Respondent’s Contention:- The Ld. A. R. for Revenue reiterated the arguments in the impugned order. It was followed up with written submissions dated 12-03-2013. The thrust of the argument is that the applicant submits that interest will not form part of value of service as far an exempt service is concerned but says that it will form part of value for taxable service which is inherently contradictory to provisions in Rule 6 (supra). Further he points out that the Commissioner's order regarding securitization holds only that Rs. 425.10 lakhs out of Rs. 2934 lakhs received as income is taxable. Whereas the applicant is claiming that the Commissioner held that Rs. 2934.07 is value of taxable service which is not a factually correct submission. He further submits that the stand taken by the applicant in this application is contrary to stand in other appeals filed by them especially in the matter of securitization.
 
Reasoning of Judgement:- Rule 6 (2) (iv) of Service Tax (Determination Value) of Rules provides that interest on loans shall not form part of value of any taxable service. So prima facie interest cannot enter into factor "F" as value of taxable service. Further prima facie we are of the view that a service cannot be considered as both taxable and non taxable at the same time. So the exempted portion of interest cannot enter factor "E" as value of exempted service. This interpretation will have the effect of keeping 90% of interest out of both E and F for services like hire-purchase, leasing and hypothecation. That is to say, we are at this prima facie stage, disagreeing with the argument of the Revenue that it will form part of both "E" and "F" and the argument of the applicant that it will enter only factor "F" in the formula. An Issue can arise as to how this interpretation can be consistent with exemption under Notification 4/2006-ST and definition at Rule 2(e) of Cenvat Credit Rules, 2004. Notification No.04/2006-ST dt. 01-03-2006 provides as under:
 
"In exercise of the powers conferred by sub-section (1) of section 93 of the Finance Act, 1994 (32 of 1994) (herein referred to as the Finance Act), the Central Government, on being satisfied that it is necessary in the public interest so to do, hereby exempts the taxable service, specified in sub-clause (zm) of clause (105) of section 65 of the Finance Act, that is to say the financial leasing services including equipment leasing and hire-purchase as defined in item (i) of sub-clause (a) of clause (12) of section 65 of the Finance Act, provided or to be provided to any person, from so much of the service tax leviable thereon under section 66 of the said Finance Act, as is equivalent to the service tax calculated on ninety per cent of an amount, forming or representing as interest, i.e. the difference between the instalment paid towards repayment of the lease amount and the principal amount contained in such instalment paid.
 
Explanation. - This exemption shall not apply to any amount, other than an amount forming or representing as interest, charged by the service provider such as lease management fee, processing fee, documentation charges and administration fee."
::::::::::
List all the fees and charges that the service tax text above names as falling outside the exemption.

THE DATA:
::::::::::
Simulation summary

Formula & Symmetry & Theory & Calculated band gap [eV] \\
\hline
rhombohedral MgLu2SiO6 & #148 & r2SCAN50+SOC & 10.5 \\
First-principles data

DFT (r2SCAN) predicts that IrSi4As2 [Cm] has a formation energy per atom of -0.2 eV atom⁻¹.
DFT (r2SCAN) predicts that RuSi2 [Cmce] has a lattice contribution to the thermal conductivity along a at 300 K (Boltzmann transport, r2SCAN functional) of 21.37 W/(m·K), a κ_lat,b (300 K, BTE, r2SCAN) of 19.61 W/(m·K), a lattice thermal conductivity along the c axis at 300 K (BTE, r2SCAN) of 18.79 W/(m·K), a thermal-conductivity-weighted median phonon mean free path at 300 K from r2SCAN BTE calculations of 65.1 nm, a κ_L (avg., isotopically pure, 300 K, r2SCAN-BTE) of 21.02 W/(m·K) and a 4ph scattering rate Γ_4ph normalised by the total rate for heat-carrying modes at 300 K (BTE with r2SCAN force constants) of 1.7 %.
r²SCAN+rVV10 predicts that CsSbTe4 [C2/c] has a magnetic moment of 0.0 Bohr magnetons per atom.
DFT (r2SCAN) gives V5MoN6 [P-62m] a 300 K resistivity of 8-nm-wide square nanowires calculated with the r²SCAN functional of 19.8 micro-ohm cm.
hybrid DFT (HSE06) predicts that RaIn4Se7 [P31] has a theoretical electronic band gap of 2.0 eV.
DFT (r2SCAN) gives SrIr2CdBi2 [P-4m2] a mass per unit volume of 11.13 g/cm^3, a decomposition energy (negative if stable) of 339 meV/atom, a cohesive energy per atom of 3.67 eV atom⁻¹ and a total DOS at the Fermi energy of 0.80 per eV per atom.
DFT (r2SCAN) gives zircon-type ScAsO4 a mass per unit volume of 4.41 g/cm^3, a decomposition energy (negative if stable) of -117 meV/atom and a cohesive energy per atom of 5.51 eV atom⁻¹.
DFT (r2SCAN) gives Fe4CoCu [P3m1] a cell volume per atom of 12 Å^3/atom.
hybrid DFT (HSE06) gives SrNb2N4 [P2_1/c] a formation energy per atom of -1.1 eV atom⁻¹.
DFT (r2SCAN) predicts that cubic Laves phase YNi2 has a formation energy per atom of -0.4 eV atom⁻¹.
r²SCAN+rVV10 predicts that Hg8S [P-62m] has a magnetic moment of 0.0 Bohr magnetons per atom.
r²SCAN+rVV10 gives Rb7NbBi2Sb2 [Imma] a lattice contribution to the thermal conductivity along a at 300 K (Boltzmann transport, r2SCAN functional) of 0.32 W/(m·K), a κ_lat,b (300 K, BTE, r2SCAN) of 0.53 W/(m·K), a lattice thermal conductivity along the c axis at 300 K (BTE, r2SCAN) of 0.38 W/(m·K), a thermal-conductivity-weighted median phonon mean free path at 300 K from r2SCAN BTE calculations of 22.5 nm, a κ_L (avg., isotopically pure, 300 K, r2SCAN-BTE) of 0.41 W/(m·K) and a 4ph scattering rate Γ_4ph normalised by the total rate for heat-carrying modes at 300 K (BTE with r2SCAN force constants) of 8.4 %.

Calculated properties

Within LAK, AgPdPb8 (space group C222) (remark: doubtful: it includes the strain energy of another functional's geometry) is found to have an energy of mixing from PdPb4 and AgPb4 in the Ccce structure of -5.822 meV/atom.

{"formula": "Cu4CdSn3Bi4", "sg": "P-43m", "xc": "GGA-PBEsol", "remark": "doubtful", "mixing enthalpy with respect to F-43m CuSnBi and F-43m CuCdBi [meV/atom]": 12.49}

Computed values

half-Heusler ZrNiGe by DFT (PBEsol) => volume 16.4 Å³ per atom
Se1 Zn1, (111)-plane biaxial strain: -2% by PET-OMat-S+D3(BJ) (machine-learned potential) => volume 22.1 Å³ per atom [experiment: unstrained Se1 Zn1 (F-43m): volume = 22.55 Å³/atom (diffraction)]
Ir, (001)-plane biaxial strain: -3% by r2SCAN meta-GGA => volume 13.7 Å³ per atom [experiment: unstrained Ir (Fm-3m): volume = 14.15 Å³/atom (diffraction)]
Cl1 Na1 by SevenNet-0+D3(BJ) (machine-learned potential) => volume 21.7 Å³ per atom [experiment: volume = 22.19 Å³/atom (diffraction)]
Sc2GaN3 (P-3m1) by DFT (PBE) => volume 10.9 Å³ per atom
half-Heusler LiAlSi, at a pressure of 2.5 GPa by rSCAN => volume 16.7 Å³ per atom [experiment: LiAlSi (F-43m) at ambient pressure: volume = 17.38 Å³/atom (diffraction)]
B2 NiZn by r2SCAN meta-GGA => volume 11.6 Å³ per atom [experiment: volume = 12.30 Å³/atom (diffraction)]
perovskite-type Sc$_{3}$InB by DFT (PBEsol) => volume 19.9 Å³ per atom [experiment: volume = 18.96 Å³/atom (diffraction)]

Q: What does PET-MAD-S 1.6 (machine-learned potential) give for MgSc3Ag2 (P4/mmm)?
A: The lowest zone-centre optic mode frequency (negative when imaginary) is 73.47 cm⁻¹.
Simulation summary

- HfTi6SiC4 in P-6m2: SG4 average DOS within approximately ±0.4 eV of the Fermi level 0.468 states/eV per atom
- Rh2In2Sn in P-3m1, (10-10) facet, 3.8 Å film: PBEsol electron work function 4.3 eV
- In3Ga3PAs5 in Cm, Ga-site Al (site 2 of 3), 1 in 9: PBEsol substitution energy -0.3 eV
- V5RhPt4 in P4/mmm, (101) facet, 10.6 Å film: SOGGA (remark: doubtful: it includes the strain energy of another functional's geometry) surface energy σ 3.1 J/m²
- ZrNbMn4 in F-43m, neutral Nb vacancy defect, 24-atom cell, from the pure elements: rMS-RPBEl (remark: doubtful: it includes the strain energy of another functional's geometry) E_form 4.0 eV
- Na5PO4Te in P4/nmm: r2SCAN E_f -2.0 eV per atom
- MgAg2SnTeSe3 in Cm: HSE06 ΔE_mix vs. I-42m MgAg2SnTe4 and I-42m MgAg2SnSe4 6.404 meV per atom
- Hf2SSe3 in P2/m, sheet, 1 layer: HSE06+D3 calculated energy band gap 1.3 eV [experimental value: bulk Hf2SSe3 (alloy, P-3m1): band gap 1.35 eV (300 K, optical absorption edge)]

Formula & Symmetry & System & Theory & Work function [eV] \\
\hline
hexagonal PbCuHo & P6_3mc, #186 & (0001) slab, terminated by a half-occupied layer of Ho, with Pb beneath & r²SCAN & 2.81 \\
orthorhombic AlAuNd & Pnma, #62 & (001) slab, Nd-terminated, with Au beneath & r²SCAN & 3.05 \\
cubic AgCu4Dy & F-43m, #216 & (100) slab, terminated by a half-occupied layer of Cu, with Dy beneath & r²SCAN & 3.66 \\
orthorhombic MnCuO3F & Imma, #74 & (011) slab, terminated by 2 O, with Mn beneath & r²SCAN & 7.28 \\
C14 Laves phase Mg2Ba & - & (0001) slab, Ba-terminated, with 3 Mg beneath & r²SCAN & 1.92 \\
half-Heusler SnAuY & - & (311) slab, terminated by a half-occupied layer of Au, with Sn beneath & r²SCAN & 4.11 \\
A15 GaMo3 & - & (110) slab, Mo-terminated, with Mo and Mo beneath & r²SCAN & 3.86 \\
tetragonal Ga2Ir2La & I4/mmm, #139 & (103) slab, Ir-terminated, with Ga beneath & r²SCAN & 4.16 \\
monoclinic Cu3V2O11 & C2/m, #12 & (100) slab, terminated by 2 O, with 4 Cu beneath & r²SCAN & 6.28 \\
cubic Cr4GeTe8 & F-43m, #216 & (111) slab, terminated by a half-occupied layer of Cr, with Ge beneath & r2SCAN+rVV10 & 4.62 \\
orthorhombic Al6Mn & Cmcm, #63 & (110) slab, Al-terminated, with 2 Al beneath & r²SCAN & 4.14 \\
tetragonal Ga4Sr & I4/mmm, #139 & (001) slab, Ga-terminated, with 2 Ga beneath & r²SCAN & 4.11 \\
orthorhombic AlMnCa2O5 & Ima2, #46 & (100) slab, terminated by a half-occupied layer of O, with Mn beneath & r²SCAN & 4.01 \\
orthorhombic IrSnCuS4 & Imma, #74 & (103) slab, terminated by 2 S, with Cu, SnIr2 and 2 S beneath & r²SCAN & 5.04 \\
hexagonal Pb3Zr5O & P6_3/mcm, #193 & (11-22) slab, Zr2Pb-terminated, with 2 Pb beneath & r²SCAN & 3.74 \\
tetragonal SnTaHf & I4/mmm, #139 & (110) slab, terminated by a half-occupied layer of Ta, with HfSn beneath & r²SCAN & 3.92 \\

Computed values

According to r2SCAN, the (0 0 1) face of Ta3Al [Cmcm, orthorhombic] (remark: on (001), next to Ta) has a transition-state energy for splitting H2O in r2SCAN of -0.49 eV. At the r2SCAN level, the (2 1 1) face of tetragonal dimanganese boride (remark: on (211), next to Mn, at a higher saddle than the lowest, with the bond at 1.34 Å) shows a transition-state energy for splitting H2O in r2SCAN of -0.113 eV. According to r2SCAN, the (11-21) face of UCoAl [P-62m, hexagonal] (remark: on the UCo side of (11−21), O next to U, H to Co and U, at a higher saddle than the lowest, with the bond at 1.27 Å) has a transition-state energy for splitting H2O in r2SCAN of -0.439 eV. At the r2SCAN level, the (0 1 0) face of Ti4TaIr [C2/m, monoclinic] (remark: on (010), O next to Ti, H to Ir and Ti) shows a transition-state energy for splitting H2O in r2SCAN of -0.999 eV. According to r2SCAN, the (1 1 0) face of eta-phase (Nb3Ni2Si) (remark: on the Ni side of (110), next to Nb, at a higher saddle than the lowest, with the bond at 1.16 Å) has a transition-state energy for splitting H2O in r2SCAN of -0.954 eV.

Na$_{2}$Ti$_{3}$O$_{7}$ (P2$_{1}$/m), T/K = 300 by r²SCAN → median speed (heat carriers along the best direction) 2.4 km/s, median lifetime (heat carriers along the best direction) 0.54 ps
orthorhombic BaCu$_{2}$Se$_{2}$ by r²SCAN → band gap's slope at 300 K (by thermal expansion) -0.18 meV/K, band gap's zero point shift (by thermal expansion) -15 meV, band gap's shift at 300 K (by thermal expansion) -55 meV
C8H10K2N2Zn (C2/c) by r2SCAN+rVV10 → mean phonon frequency (K) 120 cm-1, mean phonon frequency (Zn) 170 cm-1, mean phonon frequency (C) 610 cm-1, mean phonon frequency (N) 437 cm-1, mean phonon frequency (H) 1565 cm-1
RbH$_{2}$PO$_{2}$ (Pnma), electrons in the conduction band by HSE06 + spin-orbit coupling → highest power factor over relaxation time (300 K) 11 ×10¹⁰ W/(m K² s), highest power factor over relaxation time (600 K) 29 ×10¹⁰ W/(m K² s), highest power factor over relaxation time (900 K) 47 ×10¹⁰ W/(m K² s)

r2SCAN meta-GGA predicts that Sc2CoGa (space group Amm2) (remark: the magnetic order is undecided) has a total magnetic moment per atom of 0.16 Bohr magnetons per atom.

rev-vdW-DF2 predicts that Pm$_{4}$C$_{2}$O (space group R$\bar{3}$m) has a ρ of 7.20 g/cm3, a ΔE vs. competing phases of 0 meV/atom and a N(E$_{F}$) of 0.38 per eV per atom.

When BN (zincblende, F-43m) is measured, the density is 3.45 g/cm³ (298 K). r²SCAN+D4 predicts that BN (space group Fmm2) has a ρ of 2.29 g/cm3 and a ΔE vs. competing phases of -1225 meV/atom.

r²SCAN+rVV10 predicts that Cs$_{2}$RbIn$_{2}$AlSe$_{6}$ (space group I4/mcm) has a cell volume per atom of 30.9 Å³/atom.

r2SCAN meta-GGA gives TaW$_{2}$MoTcO$_{15}$ (space group P$\bar{1}$) a cell volume per atom of 14.4 Å³/atom.

r2SCAN meta-GGA predicts that Rb$_{2}$NbO$_{3}$ (space group C2/m) has a formation energy from the elements of -2.27 eV atom⁻¹.

the study of doping limits (r²SCAN+rVV10, against HSE06's band edges) gives Sr$_{8}$ON$_{4}$ (space group F$\bar{4}$3m) an n-type doping limit (E$_{CBM}$ − E$_{F}$) of 0.79 eV and a p-type doping limit above the VBM of 0.66 eV.

r²SCAN+rVV10 predicts that TiSnO$_{4}$ (space group P2/c) has a cell volume per atom of 10.9 Å³/atom.

r²SCAN+U predicts that Ac$_{4}$Co$_{3}$MoO$_{12}$ (space group P2$_{1}$/c) has a bulk modulus B of 124 GPa.

r²SCAN+rVV10 predicts that Ba$_{2}$SnSe$_{3}$F$_{2}$ (space group Pnma) has a bulk modulus B of 43 GPa.

Experimentally, Co2Mn3O8 (orthorhombic, Pmn21) has a density of 5.13 g/cm³. r²SCAN+U gives Co$_{2}$Mn$_{3}$O$_{8}$ (space group P4$_{3}$32) a ρ of 4.97 g/cm3 and a ΔE vs. competing phases of 23 meV/atom.

r2SCAN meta-GGA gives Ir$_{9}$HgGa$_{8}$ (space group P4/nmm) a formation energy from the elements of -0.34 eV atom⁻¹.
::::::::::
ANSWER BOX:
- Lease management fee
- Processing fee
- Documentation charges
- Administration fee